Here’s the fourth poem I selected for autism awareness week. At the time it was written, the author was a child with severe Kanners autism and phenomenal intelligence.”Poem One” offers insight into Kanners autism that you won’t find anywhere else. I am very glad I came across it.
Men and women are puzzled by everything I do
Doctors use different terminologies to describe me
I just wonder
The thoughts are bigger than I can express
Every move that I make shows how trapped I feel
Under the continuous flow of happenings
The effect of a cause becomes the cause of another
And I wonder
I think about the times when I change the environment
With the help of my imagination
I can go places that do not exist
And they are like beautiful dreams.
But it is a world full of improbabilities
Racing towards uncertainty.
“Poem One” is by Tito Rajarshi Maukhopadhyaya and can be found in The Mind Tree, which you can purchase through Amazon:
I would recommend The Mind Tree to anyone with an interest in Kanners/classical autism.
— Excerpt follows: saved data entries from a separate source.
First-principles data

## CoRuZr<sub>2</sub> in P4/mmm
r2SCAN results
plasma frequency ω<sub>p</sub>: 5.00 eV
root mean square (RMS) electron velocity on the Fermi surface: 5.79 ×10⁵ m/s
ρ<sub>0</sub> × λ: 11.9 ×10⁻¹⁶ Ω m²
minimum unscreened plasma frequency: 4.97 eV
highest plasma frequency ω<sub>p</sub> in any direction: 5.05 eV
ρ<sub>0λ</sub> along the best axis: 11.7 ×10⁻¹⁶ Ω m²

## LaMnSbO in P4/nmm
r2SCAN results
C<sub>11</sub>: 132 GPa
C<sub>12</sub>: 39.2 GPa
C<sub>13</sub>: 43.5 GPa
C<sub>33</sub>: 81.4 GPa
C<sub>44</sub>: 34.5 GPa
C<sub>66</sub>: 46.0 GPa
Computed values

With r²SCAN+U, we obtain for a (201) slab of MnMgNa2F6 in Pna2_1 an E_surf of 0.6 J/m^2. Calculations on Sc5Cu9Se12 in P31m with r²SCAN+rVV10 yield a mean atomic volume of 19 Å³ per atom.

Calculated properties

FeSn2 in No. 70
functional: r²SCAN+rVV10
formation enthalpy: 0.10 eV/atom

Y4Zn3Ga in No. 166
functional: DFT (LDA)
remark: doubtful: it includes the strain energy of another functional's geometry
formation enthalpy: -0.39 eV/atom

crystal  case  functional  remark  work function Φ [eV]
ordered MoSe1.5Te0.5  substitutional arsenic on the selenium site (site 2 of 3) in a sheet, 1/18 substitution  HSE06  doubtful  5.65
orthorhombic AgHf₂TeO₈ (space group Cmmm, #65), evaluated at temperature T = 600 K; DFT (r2SCAN); median mean free path of heat-carrying phonons 17 nm; median vg of heat-carrying phonons 2.8 km/s; median phonon scattering time for heat-carrying modes 4.9 ps
BaSrZn2O2Te2 (space group P3m1), holes; HSE06 + SOC; Seebeck coefficient α for a doping density of 1e+18/cm³ at 900 K 572 μV/K; Seebeck coefficient α for a doping density of 1e+19/cm³ at 900 K 375 μV/K; Seebeck coefficient α for a doping density of 1e+20/cm³ at 900 K 187 μV/K; Seebeck coefficient α for a doping density of 1e+21/cm³ at 900 K 65 μV/K
monoclinic copper germanium sulfide (space group Cc, #9); DFT (r2SCAN); upper limit of the phonon spectrum 408 cm-1; frequency of the highest longitudinal optical (LO) mode at the Γ point 408 cm-1; DOS-weighted average phonon frequency ωav 208 cm-1; Debye temperature from the mean lattice vibrational frequency 398 K; largest phonon DOS gap 65 cm-1; vibrational zero-point energy 38.6 meV/atom; vs expt.: Debye temperature 254 K (300 K)
orthorhombic InAsSe₃ (space group Cmc2₁, #36); r2SCAN+rVV10 and r2SCAN; Fröhlich polaron constant α of conduction electrons 0.616; electron polaron stabilization energy 13 meV; electron-polaron mass m_pol 0.25 m_0; hole Fröhlich parameter αh 0.993; h⁺ polaron binding energy 21 meV; m_pol (holes) 0.69 m_0
orthorhombic BaIn₂Te₂S₂ (space group Cccm, #66); r2SCAN+rVV10; heat of formation -1.10 eV per atom
rhombohedral MgCd₄Te₅ (space group R3m, #160); r2SCAN+rVV10 and r2SCAN; longitudinal piezoelectric e constant maximised over direction 0.13 C/m2; piezoelectric coefficient d33 maximized over crystal orientation 3.4 pC/N; highest shear-mode piezoelectric charge coefficient 5.6 pC/N; magnitude of dh 0.1 pC/N; longitudinal g_max 39.6 mV m/N; maximum thickness-mode electromechanical coupling coefficient k_t² 0.3 %
Pb3Zr2TiO9 (space group Cm); DFT (r2SCAN) (remark: signs depend on the cell's orientation); piezoelectric stress constant (e11) 3.24 C/m2; piezoelectric stress constant (e12) 1.59 C/m2; piezoelectric stress constant (e13) -0.74 C/m2; piezoelectric stress constant (e15) 0.55 C/m2; piezoelectric stress constant (e24) -1.53 C/m2; piezoelectric stress constant (e26) 4.60 C/m2
ZnGa2SeS3 (space group P1), holes; r2SCAN + SOC; Seebeck coefficient α for a doping density of 1e+18/cm³ at room temperature 532 μV/K; Seebeck coefficient α for a doping density of 1e+19/cm³ at room temperature 339 μV/K; Seebeck coefficient α for a doping density of 1e+20/cm³ at room temperature 174 μV/K; Seebeck coefficient α for a doping density of 1e+21/cm³ at room temperature 82 μV/K
BaSe2F10 (space group C2/c), holes; r2SCAN + SOC; Seebeck coefficient α for a doping density of 1e+18/cm³ at room temperature 755 μV/K; Seebeck coefficient α for a doping density of 1e+19/cm³ at room temperature 556 μV/K; Seebeck coefficient α for a doping density of 1e+20/cm³ at room temperature 359 μV/K; Seebeck coefficient α for a doping density of 1e+21/cm³ at room temperature 166 μV/K
monoclinic Hf₂TiNi₂Pd₂As₄ (space group Pm, #6), evaluated at temperature T = 600 K; DFT (r2SCAN); 50% thermal conductivity accumulation frequency 44 cm-1; 90% thermal conductivity accumulation frequency 87 cm-1
BaSrTeSe (space group R3m), at 600 K; r2SCAN+rVV10; median mean free path of heat-carrying phonons 13 nm; median vg of heat-carrying phonons 1.8 km/s; median phonon scattering time for heat-carrying modes 6.5 ps
tetragonal SrPdF₄ (space group I4/mcm, #140); DFT (r2SCAN); frequency of the strongest IR mode 477 cm-1; IR intensity of the most intense mode 389 km/mol; total IR intensity 1246 km/mol; highest polar LO phonon frequency 561 cm-1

With LAK on r²SCAN geometries, we obtain for an O atom (neighbours Zn at 2.04 Å (which has 4 O), In at 2.15 Å (5 O), In at 2.18 Å (5 O), In at 2.18 Å (3 O); 2.98 Å from the defect) at an O vacancy holding one H (charge 0; as H on metal; the missing O was bonded to 3 In; nearest metals In at 2.1 Å, In at 2.1 Å, In at 2.2 Å, Zn at 2.9 Å and Ga at 3.5 Å) in amorphous InGaZnO4 (cooled at 3 K/ps) (remark: a learned potential made the glass; it may ionize in a larger cell; this form is never the stable one in HSE06) a net s spin on the atom (in its PAW sphere) of 0.008 electrons and a net p spin on the atom (in its PAW sphere) of 0.042 electrons.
Simulation summary

Within GGA-PBEsol, orthorhombic Al8Cu4Rh3Co in Imm2 (+0.75% biaxial strain in the (001) plane) is found to have a volume per atom of 13.0 Å³ per atom. Within r²SCAN, rhombohedral In5BAlP7 in R3m is found to have a volume per atom of 23.0 Å³ per atom. Within GGA-PBEsol, infinite-layer NiGdO2 (at 4 GPa) is found to have a volume per atom of 11.3 Å³ per atom. FeAuSb4 in P2/m (-3% biaxial strain in the (001) plane) was studied in GGA-PBEsol, where its volume per atom equals 21.5 Å³ per atom. tetragonal PbGa4Zn3Sr2 in P-4m2 was studied in GGA-PBEsol, where its volume per atom equals 21.5 Å³ per atom. WTa2VC3 in R3m was studied in PET-OMat-S (machine-learned potential), where its volume per atom equals 11.5 Å³ per atom. tetragonal NiAg9Ta2 in I4/mmm (I4/mmm order with 56% unlike pairs) was studied in GGA-PBEsol, where its volume per atom equals 16.4 Å³ per atom. Within PET-MAD-S 1.6 (machine-learned potential), tetragonal HgBaAsF in P4/nmm is found to have a volume per atom of 23.6 Å³ per atom. monoclinic Zn6Mg2SeSTe6 in Cm was studied in GGA-PBEsol, where its volume per atom equals 27.1 Å³ per atom. hexagonal Nb3V3Ge2Si in P-62m (at 10 GPa) was studied in GGA-PBEsol, where its volume per atom equals 14.2 Å³ per atom. monoclinic Al3GaP2Sb2 in Cm (+1% biaxial strain in the (001) plane) was studied in PET-OMat-S (machine-learned potential), where its volume per atom equals 25.5 Å³ per atom. Within PET-OMAD-S (machine-learned potential), orthorhombic CuSrBaP2 in Cmc2_1 (+1% biaxial strain in the (001) plane) is found to have a volume per atom of 26.2 Å³ per atom. Within GGA-PBEsol, AlSiO3 in P-31m is found to have a volume per atom of 10.8 Å³ per atom. orthorhombic PtCr2B2 in Immm was studied in MACE-MPA-0 (machine-learned potential) (remark: not the ground state), where its volume per atom equals 10.2 Å³ per atom. rhombohedral In2Cu2Pd3 in R-3m (-0.5% biaxial strain in the (0001) plane) was studied in HSEsol, where its volume per atom equals 15.3 Å³ per atom. ZrTiPd2Si4 in Pm was studied in GGA-PBEsol, where its volume per atom equals 15.2 Å³ per atom. orthorhombic UO2Br in Cmcm (+2.4% uniaxial strain along [100]) was studied in vdW-DF2, where its volume per atom equals 22.9 Å³ per atom. When unstrained UO2Br (Cmcm) is measured, the volume is 20.63 Å³/atom (diffraction). rhombohedral ZnSnN2 (zinc tin nitride) in R3m (started as R3m) was studied in SevenNet-0+D3(BJ) (machine-learned potential), where its volume per atom equals 13.7 Å³ per atom. tetragonal AgAlSe2 (silver aluminum selenide) in P-4m2 (-1.5% biaxial strain in the (001) plane) was studied in PET-MAD-S 1.6 (machine-learned potential), where its volume per atom equals 24.2 Å³ per atom. When unstrained AgAlSe2 (I-42d) is measured, the volume is 23.83 Å³/atom (diffraction). L10 FePt in P4/mmm (-0.8% biaxial strain in the (001) plane) was studied in r2SCAN+rVV10 (remark: not the ground state), where its volume per atom equals 13.7 Å³ per atom. In experiments on unstrained FePt (P4/mmm), the volume is 13.80 Å³/atom (diffraction). tetragonal Co2NbTaSi4 in P-4m2 was studied in AM05, where its volume per atom equals 13.0 Å³ per atom. rhombohedral Sb3Te4 in R-3m (at 1.5 GPa) was studied in rev-vdW-DF2, where its volume per atom equals 31.2 Å³ per atom. Within LDA, BaSnO3 in R-3m is found to have a volume per atom of 14.9 Å³ per atom. Experiment gives BaSnO3 (Pm-3m) a volume of 13.87 Å³/atom (diffraction). Within vdW-DF2, trigonal SnZrS2Te2 in P-3m1 is found to have a volume per atom of 30.0 Å³ per atom.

Despite being non-verbal, Tito expresses himself very eloquently through the written world, shattering the common belief that non-verbal autistics have little cognitive ability and no imagination. He started working on the book when he was just eight years old and is very self aware, meaning Tito can offer unique insights into growing up with non-verbal autism. I chose this poem because I could relate to the theme of being an outsider. I love the lines ‘every move I make/shows how trapped I feel/under this continuous flow of happenings’. I believe the ‘trapped’ feeling Tito refers to is a state of sensory overload caused by an unpredictable, chaotic world. As he is none verbal, he is only able to express this distress through his behaviour ‘every move I make shows…’. When working with non-verbal children I often take on the role of a detective, trying to interpret this confusing behaviour and get to the source of their distress. As Tito highlights in the first stanza, most people just stare when they see a child rocking, flapping, screaming or injuring themselves. They believe it doesn’t matter, that the child they are looking at is too deranged to notice. Tito clearly knows that people stare, probably causing him to feel rejected, dehumanised and ostracised. I am able to guess this, because it’s exactly how I feel when people stare at me and are ‘puzzled by everything I do’. We should not be staring. We should be trying to understand.